Mattel (MAT) is anticipated to report a Q2 2025 EPS of $0.16, marking a 15.8% year-over-year decline, with revenues projected at $1.08 billion, a marginal 0.1% decrease. While recent entertainment tie-ins and robust performance from core brands like Hot Wheels and UNO are expected to have driven top-line growth, the company likely faced headwinds from cautious retailer ordering, import timing issues, and margin compression due to input cost inflation and elevated logistics expenses.
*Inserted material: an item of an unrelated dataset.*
0.8344, 0.0115], ["N", 0.4998, 0.3285, 0.015], ["N", 0.664, 0.6638, 0.0134], ["N", 0.8296, 0.0, 0.0146], ["N", 0.6648, 0.1669, 0.0121], ["N", 0.8374, 0.5042, 0.0135], ["N", 0.9956, 0.8324, 0.0132], ["N", 0.0023, 0.339, 0.0145], ["Ga", 0.1671, 0.6664, 0.0566], ["Ga", 0.3341, 0.0002, 0.0571], ["Ga", 0.1669, 0.1666, 0.0574], ["Ga", 0.3339, 0.5005, 0.0562], ["Ga", 0.4998, 0.8338, 0.0554], ["Ga", 0.4998, 0.3323, 0.057], ["Ga", 0.6664, 0.6665, 0.0563], ["Ga", 0.8325, 0.9998, 0.0568], ["Ga", 0.6656, 0.1663, 0.0559], ["Ga", 0.8345, 0.501, 0.0564], ["Ga", 0.9991, 0.8331, 0.0565], ["Ga", 0.0005, 0.3348, 0.0568], ["N", 0.0, 0.5, 0.0707], ["N", 0.1667, 0.8333, 0.0707], ["N", 0.0, 0.0, 0.0707], ["N", 0.1667, 0.3333, 0.0707], ["N", 0.3333, 0.6667, 0.0707], ["N", 0.3333, 0.1667, 0.0707], ["N", 0.5, 0.5, 0.0707], ["N", 0.6667, 0.8333, 0.0707], ["N", 0.5, 0.0, 0.0707], ["N", 0.6667, 0.3333, 0.0707], ["N", 0.8333, 0.6667, 0.0707], ["N", 0.8333, 0.1667, 0.0707], ["Ga", 0.0, 0.5, 0.1134], ["Ga", 0.1667, 0.8333, 0.1134], ["Ga", 0.0, 0.0, 0.1134], ["Ga", 0.1667, 0.3333, 0.1134], ["Ga", 0.3333, 0.6667, 0.1134], ["Ga", 0.3333, 0.1667, 0.1134], ["Ga", 0.5, 0.5, 0.1134], ["Ga", 0.6667, 0.8333, 0.1134], ["Ga", 0.5, 0.0, 0.1134], ["Ga", 0.6667, 0.3333, 0.1134], ["Ga", 0.8333, 0.6667, 0.1134], ["Ga", 0.8333, 0.1667, 0.1134], ["N", 0.1667, 0.6667, 0.1274], ["N", 0.3333, 1.0, 0.1274], ["N", 0.1667, 0.1667, 0.1274], ["N", 0.3333, 0.5, 0.1274], ["N", 0.5, 0.8333, 0.1274], ["N", 0.5, 0.3333, 0.1274], ["N", 0.6667, 0.6667, 0.1274], ["N", 0.8333, 1.0, 0.1274], ["N", 0.6667, 0.1667, 0.1274], ["N", 0.8333, 0.5, 0.1274], ["N", 0.0, 0.8333, 0.1274], ["N", 1.0, 0.3333, 0.1274], ["Ga", 0.1667, 0.6667, 0.1701], ["Ga", 0.3333, 1.0, 0.1701], ["Ga", 0.1667, 0.1667, 0.1701], ["Ga", 0.3333, 0.5, 0.1701], ["Ga", 0.5, 0.8333, 0.1701], ["Ga", 0.5, 0.3333, 0.1701], ["Ga", 0.6667, 0.6667, 0.1701], ["Ga", 0.8333, 1.0, 0.1701], ["Ga", 0.6667, 0.1667, 0.1701], ["Ga", 0.8333, 0.5, 0.1701], ["Ga", 0.0, 0.8333, 0.1701], ["Ga", 1.0, 0.3333, 0.1701], ["N", 0.0, 0.5, 0.1841], ["N", 0.1667, 0.8333, 0.1841], ["N", 0.0, 0.0, 0.1841], ["N", 0.1667, 0.3333, 0.1841], ["N", 0.3333, 0.6667, 0.1841], ["N", 0.3333, 0.1667, 0.1841], ["N", 0.5, 0.5, 0.1841], ["N", 0.6667, 0.8333, 0.1841], ["N", 0.5, 0.0, 0.1841], ["N", 0.6667, 0.3333, 0.1841], ["N", 0.8333, 0.6667, 0.1841], ["N", 0.8333, 0.1667, 0.1841], ["Ga", 0.0, 0.5, 0.2268], ["Ga", 0.1667, 0.8333, 0.2268], ["Ga", 0.0, 0.0, 0.2268], ["Ga", 0.1667, 0.3333, 0.2268], ["Ga", 0.3333, 0.6667, 0.2268], ["Ga", 0.3333, 0.1667, 0.2268], ["Ga", 0.5, 0.5, 0.2268], ["Ga", 0.6667, 0.8333, 0.2268], ["Ga", 0.5, 0.0, 0.2268], ["Ga", 0.6667, 0.3333, 0.2268], ["Ga", 0.8333, 0.6667, 0.2268], ["Ga", 0.8333, 0.1667, 0.2268], ["N", 0.1667, 0.6667, 0.2408], ["N", 0.3333, 1.0, 0.2408], ["N", 0.1667, 0.1667, 0.2408], ["N", 0.3333, 0.5, 0.2408], ["N", 0.5, 0.8333, 0.2408], ["N", 0.5, 0.3333, 0.2408], ["N", 0.6667, 0.6667, 0.2408], ["N", 0.8333, 1.0, 0.2408], ["N", 0.6667, 0.1667, 0.2408], ["N", 0.8333, 0.5, 0.2408], ["N", 0.0, 0.8333, 0.2408], ["N", 1.0, 0.3333, 0.2408], ["H", 0.3333, 1.0, 0.263], ["H", 0.1667, 0.1667, 0.263], ["H", 0.3333, 0.5, 0.263], ["H", 0.5, 0.8333, 0.263], ["H", 0.6667, 0.6667, 0.263], ["H", 0.6667, 0.1667, 0.263], ["H", 0.8333, 0.5, 0.263], ["H", 0.0, 0.8333, 0.263], ["H", 1.0, 0.3333, 0.263], ["O", 0.5415, 0.4593, 0.8714], ["Si", 0.6959, 0.0061, 0.7099], ["O", 0.6416, 0.5673, 0.7274], ["Si", 0.4533, 0.5173, 0.8539], ["O", 0.7366, 0.9249, 0.7339], ["O", 0.0998, 0.7871, 0.655], ["O", 0.1235, 0.6803, 0.8461], ["O", 0.4439, 0.4981, 0.7751], ["O", 0.2645, 0.9312, 0.7222], ["O", 0.3569, 0.5341, 0.8787], ["O", 0.4295, 0.453, 0.6534], ["O", 0.1798, 0.8436, 0.9623], ["O", 0.4315, 0.9195, 0.8665], ["O", 0.1533, 0.3033, 0.9615], ["Y", 0.5713, 0.8671, 0.8368], ["O", 0.9832, 0.0275, 0.9623], ["O", 0.2969, 0.9875, 0.9142], ["Y", 0.0484, 0.1408, 0.6897], ["O", 0.6554, 0.8438, 0.6504], ["Si", 0.4187, 0.371, 0.7964], ["O", 0.3074, 0.641, 0.9577], ["O", 0.8579, 0.2573, 0.769], ["O", 0.8347, 0.8506, 0.9125], ["O", 0.6736, 0.8222, 0.9589], ["O", 0.7024, 0.365, 0.8531], ["Y", 0.8913, 0.5759, 0.847], ["Si", 0.9878, 0.8362, 0.7901], ["O", 0.4631, 0.0401, 0.7771], ["O", 0.0826, 0.6781, 0.7461], ["Y", 0.5432, 0.6879, 0.745], ["O", 0.3812, 0.6974, 0.6524], ["O", 0.9742, 0.9569, 0.8078], ["Si", 0.4477, 0.8857, 0.7794], ["O", 0.6848, 0.4272, 0.9111], ["O", 0.7339, 0.1779, 0.8995], ["O", 0.5869, 0.8721, 0.7827], ["Y", 0.8827, 0.6638, 0.7284], ["O", 0.3064, 0.128, 0.9624], ["O", 0.3605, 0.3892, 0.8298], ["Si", 0.092, 0.191, 0.891], ["O", 0.9349, 0.4442, 0.8821], ["O", 0.0645, 0.3506, 0.7076], ["O", 0.4587, 0.0042, 0.9572], ["O", 0.8878, 0.8154, 0.7621], ["O", 0.3485, 0.1774, 0.6529], ["O", 0.5475, 0.8718, 0.6976], ["Y", 0.1986, 0.8784, 0.8726], ["Si", 0.2293, 0.7765, 0.7288], ["Si", 0.9798, 0.338, 0.7932], ["O", 0.997, 0.2081, 0.8049], ["O", 0.7986, 0.2963, 0.6439], ["Si", 0.52, 0.8479, 0.6623], ["O", 0.2683, 0.2376, 0.7854], ["O", 0.5433, 0.6585, 0.8367], ["O", 0.3519, 0.7818, 0.7518], ["O", 0.0245, 0.5377, 0.9582], ["O", 0.9796, 0.171, 0.9159], ["O", 0.9675, 0.8443, 0.6993], ["Si", 0.0859, 0.649, 0.6739], ["O", 0.9399, 0.568, 0.6905], ["Y", 0.6503, 0.2314, 0.7621], ["O", 0.359, 0.5552, 0.7215], ["Y", 0.3421, 0.4515, 0.9262], ["Y", 0.156, 0.5348, 0.8738], ["O", 0.6722, 0.1314, 0.7221], ["Y", 0.2171, 0.3742, 0.7467], ["O", 0.2881, 0.2922, 0.6979], ["O", 0.1252, 0.4628, 0.7791], ["O", 0.0695, 0.2735, 0.8638], ["O", 0.833, 0.7009, 0.6506], ["O", 0.699, 0.3832, 0.9604], ["O", 0.0815, 0.1279, 0.7404], ["Y", 0.2565, 0.4908, 0.679], ["Si", 0.881, 0.887, 0.8778], ["O", 0.6079, 0.6034, 0.9222], ["Y", 0.8348, 0.2349, 0.8559], ["Si", 0.0011, 0.1721, 0.9507], ["Y", 0.4819, 0.1328, 0.8327], ["O", 0.1853, 0.6992, 0.9093], ["O", 0.3603, 0.8121, 0.8089], ["Si", 0.603, 0.3597, 0.8796], ["O", 0.492, 0.1968, 0.8819], ["O", 0.8751, 0.2025, 0.9614], ["Si", 0.301, 0.9904, 0.9491], ["O", 0.6596, 0.0971, 0.8289], ["O", 0.1521, 0.898, 0.7822], ["Y", 0.5173, 0.0351, 0.9057], ["O", 0.2598, 0.0445, 0.8406], ["O", 0.0908, 0.5371, 0.6518], ["O", 0.5549, 0.3589, 0.6873], ["O", 0.9391, 0.6815, 0.8038], ["Y", 0.1416, 0.6748, 0.7949], ["O", 0.7756, 0.9253, 0.8615], ["O", 0.943, 0.4135, 0.8198], ["Y", 0.8547, 0.3206, 0.6938], ["Si", 0.7294, 0.7492, 0.9367], ["Y", 0.8581, 0.3573, 0.9256], ["Si", 0.9696, 0.8273, 0.6649], ["Y", 0.1424, 0.1503, 0.8283], ["O", 0.4831, 0.2779, 0.7416], ["Si", 0.4025, 0.3147, 0.6727], ["O", 0.8265, 0.0959, 0.6875], ["O", 0.9253, 0.7732, 0.8672], ["O", 0.2149, 0.6956, 0.6971], ["Y", 0.8913, 0.03, 0.7688], ["O", 0.018, 0.982, 0.6515], ["O", 0.2468, 0.2616, 0.9031], ["Si", 0.596, 0.4041, 0.7212], ["O", 0.144, 0.4622, 0.9201], ["O", 0.5029, 0.9758, 0.6503], ["O", 0.7846, 0.6504, 0.9567], ["O", 0.0414, 0.0329, 0.8776], ["Si", 0.6491, 0.4877, 0.9427], ["O", 0.7456, 0.4087, 0.7286], ["O", 0.4986, 0.4418, 0.9608], ["Si", 0.1686, 0.604, 0.9376], ["O", 0.1215, 0.2925, 0.6522], ["O", 0.5291, 0.3162, 0.8016], ["Y", 0.267, 0.0807, 0.7513]]}, "definitions": "The barrier for holes is the channel's valence edge less the insulator's, and that for electrons is the insulator's conduction edge less the channel's. By our own rule, the glass's valence edge passes over one filled level for every 20 anions, which in oxides usually puts it 0.2 to 0.7 eV under the highest, and with nitrogen can put it further. Its conduction edge passes over up to as many empty levels that are spread over fewer than ten atoms.", "run_times": ["r²SCAN and HSE06 on the channel's crystal (4 atoms): 11 s on 16 vCPUs (Intel Xeon).", "melt, quench and vibrations of the glass with PET-MAD, 6 runs (110 atoms): 1,613 to 2,934 s each on 4 vCPUs (AMD EPYC).", "r²SCAN relaxation of the glass in the DFT code, 6 runs (110 atoms): 93 to 789 s each on 16 vCPUs (AMD EPYC, Intel Xeon).", "levels of the glass in the DFT code, once with HSE06 and twice with dielectric-dependent PBE0, 6 runs (110 atoms): 239 to 396 s each on 16 vCPUs (AMD EPYC, Intel Xeon).", "melt and quench of the insulator on the channel with PET-MAD, 10 runs (287 atoms): 650 to 1,681 s each on 16 vCPUs (AMD EPYC, Intel Xeon).", "r²SCAN relaxation of the stack in the DFT code, 10 runs (377 atoms): 355 to 463 s each on 16 vCPUs (AMD EPYC)."]}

The Zacks model does not conclusively predict an earnings beat for MAT, which currently holds a Zacks Rank #3, and the absence of full-year guidance underscores a cautious stance amid a fluid operating environment.

Analysis

Mattel (MAT) is approaching its Q2 2025 earnings release with a challenging setup, as consensus estimates project a year-over-year decline in both revenue and profitability. The Zacks Consensus Estimate points to a 15.8% drop in EPS to 16 cents and a marginal 0.1% decrease in revenue to $1.08 billion. While top-line performance is expected to benefit from key entertainment collaborations, including Jurassic World Rebirth and the Minecraft movie, and continued brand momentum in core franchises like Hot Wheels and UNO, these positives are likely tempered by significant headwinds. Cautious ordering from retailers, timing-related issues with direct import shipments, and planned product line exits in the infant and toddler segments may constrain overall growth. More critically, margins are anticipated to be under pressure from a combination of input cost inflation, elevated labor and logistics expenses, and costs associated with supply chain adjustments. Although the company's 'Optimizing for Profitable Growth' initiative aims to deliver $80 million in structural savings for the full year, these benefits may not fully offset near-term pressures. The company's cautious stance is underscored by the absence of full-year guidance and a Zacks model that does not signal an earnings beat, with a negative Earnings ESP of -1.05% and a Zacks Rank of #3 (Hold).